Paul Adkin's review of The Tree Singer

Paul Adkin rated it 5 of 5 stars false  

This is an absolutely recommendable book. The narration is clean and clear but full of subtextual, symbolic meaning. It digs into depth as you sail freely and easily along its course. One of those books that seems too short once you reach the end, leaving you wanting to stay with it just a bit longer, like any meaningful life… but that would have to be, for this work is an allegory of the meaningful life.
The story drifts languidly and nostalgicly, immersing us in a timeless world. It begins bright and green, although even that naive start is already fogged by an ever present melancholy.
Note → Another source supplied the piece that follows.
At the Boltzmann equation in r²SCAN+U level, RhWO4 (Cmmm, #65) (temperature: 300) (remark: without scattering by spins) shows a mean lattice thermal conductivity in r2SCAN+U at 300 K of 41.8 W/(m K), a lattice thermal conductivity in its worst direction at 300 K by the Boltzmann equation in r2SCAN+U of 22.47 W/(m K) and a ratio of the best direction's lattice thermal conductivity to the worst's at 300 K by the Boltzmann equation in r2SCAN+U of 3.32.
According to r2SCAN meta-GGA, Zr3GeN (Cmcm, #63) has a formation energy of -1.30 eV/atom.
DFT results

TASK run on interstitial hydrogen near the interface between amorphous HfO₂ and the underlying amorphous SiO₂, site in a-SiO₂ at 0.8 Å from interface no. 1, bound to 1 O in the +1 state and to 1 Hf in the -1 state (remark: one site in one model; a metastable level in HSE06; the H stays a proton, with its electrons on the stack's own atoms; not converged with the cell's size; the same calculation in HSE06 missed its lab check) finished: transition level above valence band of amorphous HfO2 (+1/0) = 4.43 eV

Innocence is greyed as we drift through tremendous hope and promise and the journey is a movement away from the little tragedies of the past into the intuition of much greater future disaster. Nevertheless, The Tree Singer is always a hopeful book: full of magic and miracles, describing a reality bathed in the wonder of supernatural essences.
Ecletic in its roots: old world universal myths; myths of quests; of initiation; European, Norse and Celtic, Ancient Mediterranean, Biblical at times, with a nice dash of aboriginal songline and Dreamtime culture. A parallel with Christian myth seems sometimes strong, but Danny Fahey’s miracle maker is a more earthly figure, closer to Dionysius than Christ. Nothing can be given without suffering the draining loss that real giving causes. Ecletic yes, but everything is woven into its own universal, timeless state. In the world and time of The Tree Singer.
The book is moral, but it never preaches. As another reader commented, it reminds one of Tolkein. But it is not Tolkein, it is Danny Fahey. And we are looking forward to reading much more of this great writers work.